Closed chnixi closed 1 year ago
This may be an issue with the Slurm configuration. The slurm command being used by the wrapper applications looks valid:
$ crc-interactive.py -m -c 28 -n 2 -z
srun -M mpi --export=ALL --time=1:00:00 --mem=1g --ntasks-per-node=28 --nodes=2 --pty bash
Running the slurm command gives the error you mentioned above. srun
should select the default partition, but for some reason it is selecting the partition opa
. This partition does not exist:
$ sinfo -a -M mpi
CLUSTER: mpi
PARTITION AVAIL TIMELIMIT NODES STATE NODELIST
opa-high-mem* up infinite 36 alloc opa-n[96-131]
mpi up infinite 1 down* mpi-n61
mpi up infinite 1 drain mpi-n129
mpi up infinite 22 mix mpi-n[6-7,30-35,46-47,54-55,86-87,90-91,107,113-114,130-132]
mpi up infinite 53 alloc mpi-n[28-29,48-53,56-60,62-85,93-106,115-116]
mpi up infinite 59 idle mpi-n[0-5,8-27,36-45,88-89,92,108-112,117-128,133-135]
scavenger up infinite 36 alloc opa-n[96-131]

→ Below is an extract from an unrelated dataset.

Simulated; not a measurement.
{"reaction": "[TiCl₂(H₂O)₄]²⁺ + e⁻ ⇌ [TiCl₂(H₂O)₄]⁺", "what": "Reduction of Ti(IV) with 2 × chloride, at a net charge of +2, to Ti(III), with no proton", "ligand": {"name": "chloride", "as_a_neutral_molecule": "HCl", "SMILES_without_its_movable_protons,_and_with_its_donors_numbered": "[Cl-:1]"}, "about": "An equilibrium in water at 25 °C and infinite dilution, of the sort that decides what wet etches, cleans and polishes dissolve and keep in solution. A complex here has one central atom, and is given in its lowest form found, with whatever number of bound waters that has. Ions and ligands are crossed to fill series, so many of these species would really precipitate, polymerise or react further, or form too slowly to be seen, and none of that is considered.", "series": ["Reduction of M(IV) with 2 × chloride, at a net charge of +2, to M(III), with no proton", "Reduction of Ti(IV) with 2 × L, at a net charge of +2, to Ti(III), with no proton", "Reduction of Ti(IV) with n × chloride, at a net charge of +2, to Ti(III), with no proton", "Reduction of Ti(IV) with 2 × chloride, at a net charge of q, to Ti(III), with no proton"], "method": {"solvent": "There are two models of the water, both inside a continuum. The fuller one gives each solute 12 explicit outer waters, beyond any that are bound to its centre. The other has no outer waters. The continuum has no hydrogen bonds, and hydrates small or highly charged ions too weakly, so without outer waters a reaction that neutralises charge is often too favourable by many powers of ten.", "structures": "The learned potential OrbMol-v2, with a cheap continuum and corrections from DFT, searched the number of bound waters, the donors, the protons' places, the shape and the conformation. The lowest forms were then relaxed in B3LYP-D4 by PySCF, in C-PCM water with SMD's radii, with def2-SVP on H to F, def2-TZVP 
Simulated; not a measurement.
{"formula": "Sr2ZnReO6", "space_group": "I4/m", "property": "lattice thermal conductivity", "of": {"temperature_K": 600}, "method": {"name": "the phonons' Boltzmann equation with three-phonon, four-phonon and isotope scattering but none by electrons or spins, and wave-like tunnelling between branches, on forces from r²SCAN", "program": "The DFT code, phono3py 4.13 and FourPhonon 1.3, with our own scripts for the force constants", "known_error": "In our tests near 300 K, some in PBEsol, crystals that were too anharmonic for this method or had imaginary modes came out at 0.3 to 4 times the measured value."}, "notes": ["An element's sites are numbered in the order in which the structure lists them.", "The supercells' electrons are smeared by 0.2 eV, which weakens any anomaly that comes from the Fermi surface.", "Wavevectors q are in the reciprocal axes of the conventional cell.", "The values leave out spin–orbit coupling.", "The remaining notes are on the crystal's structure and ground state.", "Without a U, r²SCAN can turn an insulating oxide or halide with moments into a metal.", "The magnetic orders were compared without spin–orbit coupling, which is strong on Re, and can change which is lowest.", "r²SCAN can give a metal moments that are too large, or that the real one lacks, and can choose the wrong order."], "caution": "Some of these results are doubtful; see the notes after them.", "values": {"conductivity_W_per_m_K": null}, "structure": {"cell": {"a": 5.538, "c": 8.071}, "sites": [["Sr", "4d", 0, 0.5, 0.25], ["Zn", "2a", 0, 0, 0], ["Re", "2b", 0, 0, 0.5], ["O", "4e", 0, 0, 0.2596], ["O", "8h", 0.219, 0.3023, 0]], "relaxed_in": "r²SCAN", "starting_structure": "a measured one from the Crystallography Open Database"}, "ground_state": {"method": "r²SCAN", "program": "dft", "energy_above_hull_meV_per_atom": 19, "magnetic_order": "ferromagnetic"}, "notes_on_the_results": {"notes": ["The conductivity isn't settled, since at 600 K the calculated widths of its phonons are on average 13.8% of their frequencies, and we trust this perturbation theory only up to 8%. The fitted force constants give no imaginary phonon.", "The solution itself came to 1.39 W/(m K), as a mean over directions. That and the figures below may be far off, and count as no values. In our tests, crystals that were too anharmonic mostly came out at 0.4 to 0.9 times their measured conductivities, but CuI at 4 times. The force constants were fitted to the forces in 124 randomly displaced supercells, without the long-range forces of Born charges, which need a gap.", "By direction, the solution came to 1.38 W/(m K) in the plane of a and b, and 1.43 along c.", "The forces are those of the ferromagnetic state that was calculated, at 0 K. Heat that the spins carry is left out, and so is their scattering of phonons. That scattering would lower the lattice's part, above all where the spins are disordered. In r²SCAN the crystal has no gap, or one of under 0.1 eV. Heat that electrons carry, which is most of a good metal's, is left out, and so is their scattering of phonons. In our test, InAs, InSb and black phosphorus, whose calculated gaps are under 0.1 eV, came within 13% of their measured conductivities. Cu, TiC and θ-TaN came within 15% of the lattice's part in published calculations that have that scattering, but W was 4 times as high. Al was about 2 to 3.5 times as high as published even without it. TiN, HfN, TaC and NbC, which were checked for their high values, were 4 to 9 times as high as published lattice parts.", "The heat capacity is 3.17 MJ/(m³ K). In displacements as large as classical thermal motion's, the cubic forces are 23% of the harmonic ones. The strongest bonds set that figure, which says little of a loosely held atom. Over all the modes, most of which carry little heat, the phonons' widths are on average 13.8% of their frequencies. Four-phonon collisions make 23% of the scattering of those that carry the heat.", "Half of the heat is carried by phonons below 93 cm⁻¹, and nine tenths below 539, in a spectrum that reaches 819 and whose widest gap runs from 653 to 717. Half is carried by free paths of over 0.69 nm, in modes that hold 6.5% of the heat capacity. Half is carried by phonons that are faster than 2.4 km/s, and half by those that live longer than 0.46 ps. These medians follow whichever modes still carry the heat, so more scattering can raise them.", "By frequency, in steps of 100 cm⁻¹ from zero, the shares of the heat are 52, 18, 3, 8, 6, 8 and 3%, with 2% above 700. By branch, counted from the lowest at each wavevector, the first 6 carry 14, 21, 14, 3, 2 and 2%, and the other 24 together 44%.", "These are the 8 modes with the largest shares of the heat on this mesh of 810 wavevectors, each with its number of equivalent wavevectors, its frequency, speed and lifetime, and their joint share: branch 3 at q = (1/9, 0, 0), ×4, 38 cm⁻¹, 5.5 km/s, 3.1 ps, 3.8%; branch 3 at q = (0, 0, 1/5), ×2, 46 cm⁻¹, 5.3 km/s, 3.3 ps, 2.5%; branch 3 at q = (1/9, 1/9, 0), ×4, 51 cm⁻¹, 5.1 km/s, 1.9 ps, 1.8%; branch 2 at q = (1/9, 1/9, 1/5), ×8, 38 cm⁻¹, 2.9 km/s, 3.0 ps, 1.8%; branch 2 at q = (1/9, 0, 1/5), ×8, 30 cm⁻¹, 2.7 km/s, 2.8 ps, 1.6%; branch 1 at q = (1/9, 0, 0), ×4, 17 cm⁻¹, 2.6 km/s, 5.2 ps, 1.4%; branch 1 at q = (1/9, 0, 1/5), ×8, 28 cm⁻¹, 2.5 km/s, 2.6 ps, 1.4%; branch 3 at q = (1/9, 0, 1/5), ×8, 57 cm⁻¹, 4.7 km/s, 0.68 ps, 1.2%. The modes nearest Γ also stand for the longer waves that the mesh misses, so their shares, and those of the lowest frequencies, depend on the mesh. The four-phonon rates are sampled at random, so the lifetime and share of a mode that is scattered mostly that way can be far off.", "It would be 17% higher without four-phonon scattering, the same with one isotope of each element, and 1% lower by relaxation times, which treat every collision as resisting the flow. Tunnelling between modes gives 51% of it, or 0.71 W/(m K), which is left out of the shares of the heat above. Our own correction for the longest sound waves, which phono3py's mesh samples poorly, gives 4% of the conductivity. In grains of 100 nm, whose walls scatter every phonon, it is 1.37 W/(m K), or 99% as much. That includes 0.71 W/(m K) of tunnelling, which was calculated again with the walls' scattering added to the modes' widths. Of the heat in those grains, tunnelling aside, half is carried below 98 cm⁻¹ and nine tenths below 555, and the lowest three branches carry 47%. With tunnelling, the conductivity within such a grain is 1.35 W/(m K) along a, 1.35 along b and 1.40 along c. Tunnelling isn't calculated again for the mean values without four-phonon scattering and with one isotope of each element, but is held at 0.71 W/(m K).", "By the fitted force constants, the lowest optical mode at Γ is 58 cm⁻¹, with 91% of its kinetic energy on O (51% on O1 and 40% on O2); and the lowest mode of the waves that double the cell, at q = (1/2, 1/2, 0), is 47 cm⁻¹, with 69% of its kinetic energy on O (36% on O2 and 34% on O1) and 31% on Sr. A mode can be low because its atoms are heavy, so these shares needn't show which atom is held most loosely.", "At 600 K its phonons are strongly damped. Heat then also shifts their frequencies, which is left out, and can change the value by a third or more.", "Its harmonic spectrum, by frozen waves, has a mode of 547i cm⁻¹ at the zone-boundary point q = (0, 0, 1), so the crystal may distort at 0 K, and all of this is for the undistorted structure. r²SCAN can invent an imaginary mode in a magnetic metal: in our test it gave a stable ferromagnet (hcp Co) a large one, in two programs. In those waves only one wavevector has an imaginary mode, as in that test, so it may well be invented, and the same error may be in the other modes.", "The remaining notes are on the crystal's structure and ground state.", "A distortion to a lower symmetry strains the crystal by up to 0.4% and shifts atoms by up to 0.01 Å, which is averaged out in the structure that is given."]}, "run_times": {"this_property": ["Drawing of randomly displaced supercells: 1 s on 4 vCPUs (Intel Xeon).", "r²SCAN single point, 132 runs (spin-polarised): from 22 s (30 atoms, 50 k-points) to 1.9 min (50 atoms, 72 k-points) on 16 vCPUs, summing to 1.9 h.", "phono3py and FourPhonon, phonon Boltzmann transport with three-phonon scattering and randomly sampled four-phonon processes, after a fit of force constants to given forces (10 atoms, 810 three-phonon q-points): 2.7 min on 16 vCPUs (AMD EPYC).", "Together these used 30 vCPU-hours."]}}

@Comeani might have a better idea how the default partition is configured.
The previous default partition for the MPI cluster was opa
but has now been retired. The new default partition is opa-high-mem
and set correctly in the MPI head nodes Slurm configuration, but was still being referenced as the default partition in the job_submit.lua
on the MPI head node. This has been updated to point to the new default partition opa-high-mem
.
-- If not partition, set to default
if job_desc.partition == nil then
job_desc.partition = "opa-high-mem"
end
When running the crc-interactive wrapper to request mpi nodes, the default partition is set to opa when no partition is explicitly specified via the -p argument. It would be good to set this partition to mpi or another valid partition so users don't need to specify this explicitly every time.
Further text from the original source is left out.